Smiths Falls-based Canopy said the acquisition will see Supreme Cannabis’s 7Acres, Sugarleaf and Hi-way brands join Canopy's roster, which already includes Tweed, Tokyo Smoke, Quatreau and Doja.
“Our supply is in balance with our demand, so we just view this as a win on the brand side and a win from a production asset side,” Canopy chief executive David Klein told The Canadian Press.
“It also bolsters our path to profitability in Canada, which then positions us to hold that strong set of financial statements for our entry into the U.S. market.”
The deal is Canopy's latest acquisition in a wave of consolidation in the cannabis sector, while it watches to see whether the U.S. loosens laws around marijuana following the election of President Joe Biden.
Canopy announced last week it had bought Ace Valley, a Toronto company that makes vapes, gummies and pre-rolls, in a bid to attract Gen Z and millennials.
$30M in cost synergies
Klein believes Toronto-based Supreme will help Canopy corner a higher-end market with its flowers, pre-rolls, vapes and edibles.
“I think of this as a bit of a tuck-in acquisition where there’s white space in our portfolio, particularly on the premium end,” Klein said.
Canopy predicts the deal will result in about $30 million in cost synergies over the next two years and further value will be derived from Supreme’s Kincardine production facility, which has a record of producing premium flower at low costs.
Beena Goldenberg, Supreme's chief executive, said the companies are a good match because together they'll have 13.6 per cent of the Canadian recreational market and 20 per cent of the premium market in Ontario and British Columbia.
"Why the premium segment is so important is obviously the higher margin means more consumer loyalty, they're not brand-switching, and they're coming back based on the quality," she said.
While Supreme wasn't in talks with other buyers, she said Canopy was attractive because of the importance it applies to research and development and its lofty U.S. goals.

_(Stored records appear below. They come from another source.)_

Predictions of a model fitted to DFT for possibly hypothetical materials (not simulated directly):

| crystal | symmetry | functional | formation enthalpy [eV/atom] |
|---|---|---|---|
| FrCr5Se8 | C2/m | ML-r²SCAN+rVV10 | -0.94 |
| Nb3V2W3 | #71 | ML-r2SCAN | -0.02 |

Properties predicted by machine learning (not calculations):

ML-r2SCAN run on Au7Ni4Y3 in C2/m finished: intensity reflection coefficient at 550 nm = 57 %
ML-r2SCAN run on AgGa5Zr in P6mm finished: intensity reflection coefficient at 550 nm = 64 %
ML-r2SCAN run on Ba12Ni4Y9Zr2 in P-62m finished: intensity reflection coefficient at 550 nm = 52 %
ML-r2SCAN run on Sn5SrZn in P3m1 finished: intensity reflection coefficient at 550 nm = 64 %
ML-r2SCAN run on La3Mg2Cu15Sn5Pd10 in Amm2 finished: intensity reflection coefficient at 550 nm = 55 %
ML-r2SCAN run on AlGeMgNbSc2 in P4/mmm finished: intensity reflection coefficient at 550 nm = 51 %
ML-r2SCAN+rVV10 run on BaSr6Bi4 in P42mc finished: intensity reflection coefficient at 550 nm = 35 %
ML-r2SCAN run on CdCuNd4 in F-43m finished: intensity reflection coefficient at 550 nm = 62 %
Output of a DFT surrogate for materials that may not exist

We ran ML-r²SCAN+rVV10 on Bi8 Ga1 In1 Te6 (I4/mmm) and found that its least unscreened plasma energy over polarisations is 3.21 eV.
Machine-learning estimates (not simulated directly)

Q: What does ML-HSE06 give for ScFrS2 (space group P3121, No. 152)?
A: The predicted VBM–CBM gap is 3.6 eV.

Q: What does ML-HSE06 give for C18H24Br4Mg2S8 (space group P-1, No. 2)?
A: The predicted VBM–CBM gap is 4.0 eV.

Task: estimate the ML-HSE06 result for Sn2CaLi4Ge4Cl18 (space group C2/c, No. 15).
Answer: predicted VBM–CBM gap 4.0 eV

Task: estimate the ML-HSE06+D3 result for AuNaCl4 (space group Cmc21, No. 36).
Answer: predicted VBM–CBM gap 2.8 eV

Task: estimate the ML-HSE06 result for CsHIF7 (space group P-1, No. 2).
Answer: predicted VBM–CBM gap 6.5 eV

Q: What does ML-HSE06 give for Ga4InAs5 (space group P21, No. 4)?
A: The predicted VBM–CBM gap is 1.2 eV.

Task: estimate the ML-HSE06 result for UFr2Br2Cl4 (space group C2/m, No. 12).
Answer: predicted VBM–CBM gap 3.3 eV

Q: What does ML-HSE06 give for InWN3 (space group Pna21)?
A: The predicted VBM–CBM gap is 2.1 eV.

Q: What does ML-HSE06 give for Al3Y2La3O12 (space group Ia-3d, No. 230)?
A: The predicted VBM–CBM gap is 5.4 eV.

Q: What does ML-DD-r²SCANH with spin-orbit coupling give for Hf3Zr3Sb6Pd4Rh2 (space group Pm, No. 6)?
A: The predicted VBM–CBM gap is 0.5 eV.

Task: estimate the ML-HSE06 result for Cd(HSO4)2 (space group P21/c).
Answer: predicted VBM–CBM gap 6.4 eV

Task: estimate the ML-HSE06 result for Na3Ca2AuO6 (space group C2/m).
Answer: predicted VBM–CBM gap 3.4 eV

Estimates, from a fitted model

# ML-estimated heat of formation [eV/atom]; ML-estimated room-temperature thermal conductivity [W/m·K]
RbCo2Br5: -1.0 0.91
CrPtF6: -2.1 2.60
K3Te2Br3O15: -0.79 1.21
Al3Ag5F14: -2.6 1.40
Sn2Au11: -0.04 39.6
RbAgS: -0.79 0.81
Co3As2O8: -1.5 3.58
Br3CuRb: -1.1 0.66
Output of a DFT surrogate for materials that may not exist:

formula; space group; system; theory; remark; (0/-) thermodynamic transition level above the valence band edge [eV]
CaCuAs; P63/mmc; As vacancy; ML-r2SCAN+rVV10 with HSE06 band edges; further charges may be stable; 0.32
ErBi2O4F; P4/mmm, no. 123; Sn at the Bi position; ML-r2SCAN with HSE06 band edges; "further charges may be stable; 4f levels left out"; 1.72
Ga2SiS; I-42d, no. 122; Gd at the Ga position; ML-DFT-HSE06; "further charges may be stable; 4f levels left out"; 2.02
BaCa2F7; C2/m, no. 12; Ba-on-Ca antisite; ML-r2SCAN with HSE06 band edges; further charges may be stable; 3.90
InAs; F-43m, no. 216; C at the As position; ML-DFT-HSE06; further charges may be stable; 0.03
MgSi(AlO3)2; R-3, no. 148; O self-interstitial; ML-r2SCAN with HSE06 band edges; further charges may be stable; 4.23
Au2(S2O5)(SO3)2; C2/c, no. 15; H interstitial; ML-DFT-HSE06; further charges may be stable; 2.36
Nb3SBr7; P3m1, no. 156; Te at the Br position; ML-DFT-HSE06; further charges may be stable; 1.01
# Neural-network predictions for known or invented materials

According to ML-r²SCAN, the (112) surface of tungsten monoboride (No. 141) has an energy of hydrogen adsorption with the regularized-restored SCAN (r²SCAN) functional of -0.17 eV.
According to ML-r²SCAN, the (101) surface of AuBaHfZr (No. 62) has a vacuum work function of 2.59 eV.
At the ML-DD-RSH-CAM level, fluorine on the selenium site in scandium(III) selenide (No. 70) (remark: further charges may be stable) shows a (0/+) defect level above the top of the valence band of 1.68 eV.
At the ML-r2SCAN with HSE06 band edges level, Li on Mg's site in Mg2Ti3O8 (P63mc) (in the growth that favours it most) (remark: further charges may be stable) shows an E<sub>form</sub> (E<sub>F</sub> at midgap) of 0.57 eV.
According to ML-r2SCAN with HSE06 band edges, C vacancy in GeC (R3m) (in the growth that favours it most) (remark: further charges may be stable) has an E<sub>form</sub> (E<sub>F</sub> at midgap) of 3.10 eV.
At the ML-r²SCAN level, Ge<sub>2</sub>OSr<sub>4</sub> (No. 12) shows a compression modulus of 40.2 GPa.
According to ML-r²SCAN, Al<sub>5</sub>Hf<sub>4</sub>Si<sub>5</sub>Zr<sub>6</sub> (No. 186) has an E<sub>f</sub> of -0.74 eV/atom.
According to ML-r2SCAN+U, the molybdenum–zinc anti-site defect pair in tetragonal MoO<sub>6</sub>Sr<sub>2</sub>Zn (charge: 0) has a defect formation energy E<sub>form</sub> of a closely spaced antisite pair of 2.05 eV.
According to ML-r²SCAN, the (100) surface of C<sub>3</sub>GaHf<sub>6</sub> (No. 11) has a vacuum work function of 4.06 eV.
According to ML-GGA-PBEsol, CoPt<sub>6</sub>Rh (No. 123) has a room-temperature resistivity of 12.2 uOhm cm.
At the ML-r2SCAN+rVV10 level, monolayer PbI2 on Ag(111) shows an unrelaxed separation energy per unit area of 0.40 J m⁻².
According to ML-GGA-PBEsol, HfNbMo6 (Cm) has a room-temperature resistivity of 7.2 uOhm cm.
At the ML-r2SCAN+rVV10 level, Cu(111) on TiO2(001) (brookite structure) (remark: this method failed a lab check) shows a work of separation of 0.97 J m⁻².
At the ML-r²SCAN level, the (130) surface of Rh<sub>3</sub>Te<sub>2</sub> (No. 63) shows a surface energy γ of 0.71 J m⁻².
At the ML-r²SCAN level, melt-quenched amorphous Ti<sub>0.6</sub>Zr<sub>0.3</sub>Si<sub>0.1</sub>O<sub>2</sub> (remark: a learned potential made the glass) shows a static dielectric constant of 23.7.
At the ML-r2SCAN+rVV10 and PBEsol+U level, Rb2MnSnTe4 (Fddd) shows a static dielectric constant of 10.1.
According to ML-r2SCAN+U, Cs3Sc(AsO4)2 (Cmme) has an effective hole mass of 6.8 m₀.
According to ML-r2SCAN, quasi-harmonic to first order, La<sub>2</sub>PtSi (No. 38) has a direction-averaged linear expansion coefficient α<sub>L</sub>(300 K) computed with the r2SCAN functional of 10.7 ×10⁻⁶ K⁻¹.
At the ML-r2SCAN+rVV10 level, cubic Mg<sub>3</sub>NF<sub>3</sub>(100) with a rock-salt LiF(100) overlayer (remark: this method failed a lab check) shows a work of separation of 1.01 J m⁻².
According to ML-r2SCAN+U+rVV10, Cl<sub>18</sub>K<sub>4</sub>Mg<sub>5</sub>V<sub>2</sub> (No. 57) has an effective hole mass of 37 m₀.
According to ML-r2SCAN+rVV10 with HSE06 band edges, hexagonal Nb<sub>5</sub>N<sub>6</sub>(10-12)/cubic Rb<sub>2</sub>O(111) (remark: this method failed a lab check) has an n-type Schottky barrier height of 0.52 eV.
At the ML-r2SCAN+rVV10 level, orthorhombic Rh<sub>2</sub>S<sub>3</sub>(100) with a hexagonal LaSeF(10-10) overlayer (remark: this method failed a lab check) shows a work of separation of 0.59 J m⁻².
According to ML-r2SCAN+rVV10, Ga(010) on PtCoO2(11−20) (delafossite structure) (remark: this method failed a lab check) has a work of separation of 2.30 J m⁻².
According to ML-r²SCAN, a-SiO<sub>2</sub>/a-HfO<sub>2</sub> (Tm oxide layer, 10.9×10¹⁴ cations cm⁻²) (remark: a learned potential made the glass; this method failed a lab check; the HfO2 is largely crystalline) has a gate threshold voltage shift of -0.244 V.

Estimates, from a fitted model

Columns: ML-estimated bulk modulus [GPa]; ML-estimated room-temperature thermal conductivity [W/m·K]; ML-estimated ΔH_f [eV/atom]; ML-estimated Young's modulus [GPa]; ML-estimated volume per atom [Å^3]
Cs2MgF4 (space group Pnma, No. 62) | 30, 0.99, -3.38, 37, 19.8
Ir2Ag2Ca7 | 46, 27.1, -0.30, 51, 27
InSn2Te4 | 32, 1.24, -0.30, 41, 32
Sr3Y2ZnP6S22 | 33, 0.98, -1.09, 42, 23
Ti2Fe2O7 | 200, 5.8, -2.57, 220, 10.6
SnS1.58Se0.42 | 32, 3.50, -0.52, 52, 23
ErAsO4 | 140, 9.2, -2.72, 160, 12.8
ZnNa2O2 | 62, 4.48, -1.64, 79, 13.5
Ru2AgK4Br13 | 16, 0.493, -1.07, 17, 31
NiSiF6 | 40, 4.68, -2.97, 100, 11.1
VHoS4 (space group I41/amd, No. 141) | 65, 2.93, -1.41, 62, 22
Mo2GePt | 240, 9.0, -0.25, 230, 15.1
BiAgZn | 60, 20.3, -0.01, 43, 22
Ni4ZrP2 (space group P42/mnm, No. 136) | 200, 10.7, -0.81, 230, 12.3
Fe2.6Ga0.4O4 (space group Fd-3m) | 180, 5.9, -1.74, 170, 10.5
Fe4LaLiO8 | 140, 3.75, -2.18, 140, 11.6
HoS2 | 90, 2.59, -1.95, 120, 19.6
CoSnPt2 | 200, 25.2, -0.36, 170, 15.1
FeKBP2HO9 (space group P21/c, No. 14) | 58, 3.16, -2.29, 90, 11.7
Bi9Mn4Sr9 | 34, 1.18, -0.77, 50, 34
Rb3P (space group P63cm) | 14, 0.81, -0.35, 14, 41
Ru2Ti4O | 230, 5.1, -1.18, 220, 13.7
Zr4Pd3 | 130, 10.3, -0.62, 110, 19.1
Rh2YbP2 | 160, 16.0, -1.10, 180, 15.3
vacancy-ordered double perovskite PdK2Br6 | 16, 0.77, -1.12, 18, 30
MgClF | 50, 5.9, -3.04, 73, 16.2
Rb2Ca(CO3)2 | 45, 1.60, -2.23, 58, 14.8
Si6Mo | 150, 18.9, -0.19, 290, 14.7
La0.56Ca0.44MnO3 | 160, 9.1, -2.81, 190, 11.3
Rh2B | 250, 20.0, -0.26, 200, 11.4
P0.58Fe3S0.42 | 150, 3.89, -0.29, 170, 11.9
Tm2Ru2O7 | 200, 3.56, -2.52, 220, 11.7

Predictions of a model fitted to DFT for known or invented materials:

ML-r²SCAN predicts that Pd3Pb on AlGaN2(000-1) has an interface energy of 1.77 J/m².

formula & theory & free energy of segregation to grain boundaries [eV] \\
\hline
Mo(I) alloy at 550 K & ML-r²SCAN & -1.75 \\
Mo(B) alloy at 850 K & ML-r²SCAN & -2.90 \\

Q: What does ML-r2SCAN meta-GGA give for Sn6Au4Sr (space group I-42m)?
A: The rigidity modulus is 17 GPa.

Q: What does an ML model of a dielectric-dependent hybrid + SOC give for the β-In0.25Ga1.75O3/β-Al1.5Ga0.5O3 heterojunction, pseudomorphic on β-AlGaO3(001) (remark: this method failed a lab check)?
A: The valence band discontinuity ΔE_v (positive if higher in β-In0.25Ga1.75O3) is 0.4 eV.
Task: estimate the ML-HSE06 result for interstitial K in KAgZrTe3 in P21/m (remark: further charges may be stable).
Answer: (+/0) level relative to the valence band maximum 0.69 eV

Q: What does ML-r2SCAN give for the (20-1) surface of MgIn4Te7 in P21?
A: The IP is 5.49 eV.

Task: estimate the ML-r2SCAN+rVV10 with HSE06 band edges result for rhombohedral SrSn2As2(0001) on a tetragonal Sr2ZnN2(001) substrate (remark: this method failed a lab check).
Answer: n-type SBH 1.11 eV

Q: What does ML-HSE06+D3 give for In8Li5Cu3Te8 in Pm?
A: The formation enthalpy is -0.50 eV per atom.

Q: What does ML-r2SCAN+rVV10 give for amorphous Al52Ti33Hf15 oxide (remark: a learned potential made the glass)?
A: The modulus of elasticity in tension is 147 GPa.

Task: estimate the ML-r2SCAN result for TiNb9Fe12Pd3W5 in #8.
Answer: estimated electronic band gap 0.00 eV

Q: What does ML-r2SCAN+rVV10 give for MgZnCd6HgSe6S3 in P21/m?
A: The estimated electronic band gap is 1.17 eV.

Task: estimate the ML-r2SCAN+U result for CaCoSi2O6 in #25.
Answer: incompressibility 101 GPa

Q: What does ML-r2SCAN give for amorphous Ge60Sn40 oxide (remark: a learned potential made the glass)?
A: The DC dielectric constant is 9.7.

Task: estimate the ML model of the study of a defect (r2SCAN, against HSE06's band edges) result for a Fe_Ge center in Be2Ge2As3P in #5 (remark: further charges may be stable).
Answer: defect formation energy (DFE) with EF at the center of the band gap, under defect-favoring growth conditions 1.41 eV

Task: estimate the ML-HSE06 result for Y2InAs in R-3m.
Answer: estimated electronic band gap 0.00 eV

Task: estimate the ML-r2SCAN result for Ca2Pd7SnP3 in #194.
Answer: shear modulus G 40.1 GPa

Output of a DFT surrogate for possibly hypothetical materials.

Calculations on BaTi2Te5 (Pnma) with ML-r2SCANh, of the electrons alone, at long wavelengths yield a n of 3.63.

Calculations on K3NiH5 (P4/mbm) with ML-DFT-r2SCAN yield a predicted volume deformation potential of the band gap a$_V$ of 0.32 eV.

Properties predicted by machine learning for materials that may not exist

TiSc6Ga (210) (space group Pm-3) / ML-r2SCAN / WF 3.41 eV
NaYPt6Mg2Zn2 (0001) (space group P6/mmm) / ML-r2SCAN / WF 3.25 eV
AlTa4S8 (space group R3m), (01-12) surface / ML-r2SCAN / WF 4.90 eV
KAg5Se8 (101) (space group C2/m) / ML-r2SCAN / WF 4.91 eV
Properties predicted by machine learning for known or invented materials (not simulated directly):

compound; space group; method; result
MgHfC; P3m1; ML-r2SCAN; Im ε_inter at ħω = 2 eV 12
Ca₃Ir₂O₂Br; I4̄m2; ML-r2SCAN+rVV10; maximum local magnetic moment 0.22 μ_B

At the ML-DFT-r2SCAN level, BaCa2ZnSi2O8 in P-3m1 shows a me* of 0.44 m₀.
At the ML-r²SCAN+rVV10 level, K2PbI4 in Cmmm shows a me* of 0.61 m₀.
According to ML-DFT-r2SCAN, Pb3HfTi2Se9 in Pmm2 has a me* of 1.38 m₀.
At the ML-r²SCAN+rVV10 level, baylissite (K2Mg(CO3)2·4H2O) shows a me* of 0.58 m₀.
Neural-network predictions for known or invented materials.

ML-r2SCAN gives Ag13Sn3 (Amm2) an electronic DOS at the Fermi energy of 0.25 per eV per atom.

Compound	Space group	System	Functional	Vacuum work function [eV]
orthorhombic CaInIr	Pnma, no. 62	(211) face	ML-r2SCAN	3.5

Learned estimates of DFT results for known or invented materials (not simulated directly).

Crystal, Theory, Electron barrier [eV]
Pt₃Sn(111) deposited on LiF(001), ML-r²SCAN+rVV10 with HSE06 band edges, 6.44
{"compound": "crystalline Hf3V on amorphous ZrO2", "method": "ML-DFT-r2SCAN", "remark": "a learned potential made the glass", "unrelaxed work of separation [J/m²]": 4.7}
{"compound": "orthorhombic GaAl2P3", "space_group": "Cmc21", "system": "(1 1 0) surface plane", "method": "ML-DFT-r2SCAN", "ionization energy [eV]": 5.9}
{"compound": "tetragonal ZrNbW6", "space_group": "P4/mmm", "method": "ML-DFT-r2SCAN", "plasma frequency [eV]": 6.8}
{"compound": "film of crystalline HfPbC2 on amorphous Al2O3", "method": "ML-DFT-r2SCAN", "remark": "a learned potential made the glass", "unrelaxed work of separation [J/m²]": 0.9}
{"compound": "Ia-3 Pr2O3(110) on top of P42/mnm TiO2(100), coincidence cell 2", "method": "ML-r2SCAN+rVV10 with HSE06 band edges", "remark": "4f levels left out", "valence offset (film less substrate) [eV]": 0.6}
{"compound": "tetragonal Cu4PdRuF16", "space_group": "I4/mmm", "method": "ML-DFT-HSE06", "estimated band gap [eV]": 2.0}
{"compound": "tetragonal Ba9La4In5Co2Pt3", "space_group": "I4/mmm", "method": "ML-DFT-r2SCAN", "plasma frequency [eV]": 1.9}
{"compound": "Fm-3m K2Te(110) on top of I4/mcm SrS2(001), coincidence cell 3", "method": "ML-r2SCAN+rVV10 with HSE06 band edges", "valence offset (film less substrate) [eV]": 0.0}
{"compound": "TaBe2Ga4", "space_group": "Immm", "method": "ML-DFT-r2SCAN", "plasma frequency [eV]": 5.1}
{"compound": "Ba2MgWO6", "space_group": "Fm-3m", "system": "Ra on Ba's site", "method": "ML-r2SCAN with HSE06 band edges", "remark": "further charges may be stable", "transition level above valence band (0/-1) [eV]": 4.2}
{"compound": "cubic Fe2CrGe", "space_group": "Fm-3m", "method": "ML-DFT-r2SCAN", "plasma frequency [eV]": 2.3}
{"compound": "cubic Ca2PdHfO6", "space_group": "Fm-3m", "system": "(2 1 0) surface plane", "method": "ML-r2SCAN+rVV10", "surface energy [J/m2]": 1.9}
{"compound": "interface of BaxSr1−xTiO3 (x = 0.5) with BaTiO3, strained to LSAT (001)", "method": "an ML model of a dielectric-dependent hybrid + SOC", "remark": "this method failed a lab check", "hole barrier from the first layer into the second [eV]": 0.0}
{"compound": "monoclinic Mo5Os4Cu15", "space_group": "P21/m", "system": "(1 0 -1) surface plane", "method": "ML-RPBE", "adsorption energy of O by RPBE [eV]": -0.4}
{"compound": "monoclinic Li2Al3Ga3Se16", "space_group": "Pm", "method": "ML-r2SCAN+rVV10", "bulk modulus [GPa]": 28}
{"compound": "melt-quenched amorphous YSiMgTiON (24.1 at.% Y, 13.5 at.% Si, 1.6 at.% Mg, 1.6 at.% Ti, 41.4 at.% O and 17.7 at.% N)", "method": "an ML model of a learned potential", "density [g/cm³]": 4.4}
{"compound": "orthorhombic W2BN9", "space_group": "Immm", "method": "ML-DFT-r2SCAN", "plasma energy in r2SCAN [eV]": 2.2}
{"compound": "orthorhombic CuPt9W2", "space_group": "Pmmm", "system": "(0 1 0) surface plane", "method": "an ML model of the study of adsorption in HSE06 (starting from r2SCAN+rVV10's structures)", "adsorption energy of O by HSE06 [eV]": 1.0}
{"compound": "tetragonal Be8Po2Te3S3", "space_group": "I-4m2", "method": "ML-r2SCAN+rVV10", "remark": "without LO-TO splitting", "top optical phonon [cm-1]": 621}
{"compound": "β-Ga2O3/β-Al0.5In0.5GaO3 on β-Al0.25In0.25Ga1.5O3(010)", "method": "an ML model of a dielectric-dependent hybrid + SOC", "remark": "this method failed a lab check", "hole barrier from the first layer into the second [eV]": -0.2}
{"compound": "orthorhombic Mg3Ta3Be3Ag4Pt6", "space_group": "Cmmm", "method": "ML-DFT-r2SCAN", "estimated band gap [eV]": 0.0}
{"compound": "AlO2", "space_group": "P42/mnm", "system": "(210) surface", "method": "ML-DFT-r2SCAN", "surface energy [J/m2]": 1.6}
{"compound": "film of AgTi on amorphous HfO2", "method": "ML-DFT-r2SCAN", "remark": "a learned potential made the glass", "unrelaxed work of separation [J/m²]": 2.2}
{"compound": "triclinic Dy2Co(SO4)2(TeO3)2", "space_group": "P-1", "method": "ML-r2SCAN+U", "bulk modulus [GPa]": 51}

Canopy has been eyeing the U.S. market ever since Biden’s election.
Biden supports decriminalizing pot, expunging criminal records related to its possession and the Safe Banking Act, a Democratic bill that would allow financial institutions to work with cannabis companies without retribution.
The act was reintroduced to the U.S. House of Representatives in early March.
Ahead of Biden’s inauguration, the House paved the way for federal cannabis legalization by voting in favour of taking the substance off the dangerous drugs list, but Senate and White House approvals are needed for the policy to be implemented.
Sparkling cannabidiol waters
Canopy spent some of March preparing for that day. It announced early in the month that it would launch four sparkling cannabidiol waters under its Quatreau brand.
“This is a bit about how do we strengthen ourselves in our home market, so that we can be prepared to really make our mark in the U.S. when we can,” Klein said Thursday about Canopy’s recent moves.
The Supreme deal is not expected to close until June, but the transaction has the support of Canopy and Supreme’s board of directors.
Asked if she would remain with Supreme and move to Canopy after the transaction, Goldenberg said, "we're getting a little ahead of ourselves and we have two months and we need to get to our shareholder votes."
Under the deal, Supreme Cannabis shareholders will receive 0.01165872 of a Canopy common share and 0.01 of a cent in cash for each Supreme Cannabis share held. The offer is worth 44 cents per Supreme Cannabis share.
Supreme Cannabis shares closed at 40 cents after surging 49.1 per cent or 13 cents on the Toronto Stock Exchange, while Canopy shares lost $1.99 or 5.27 per cent and closed at $35.75.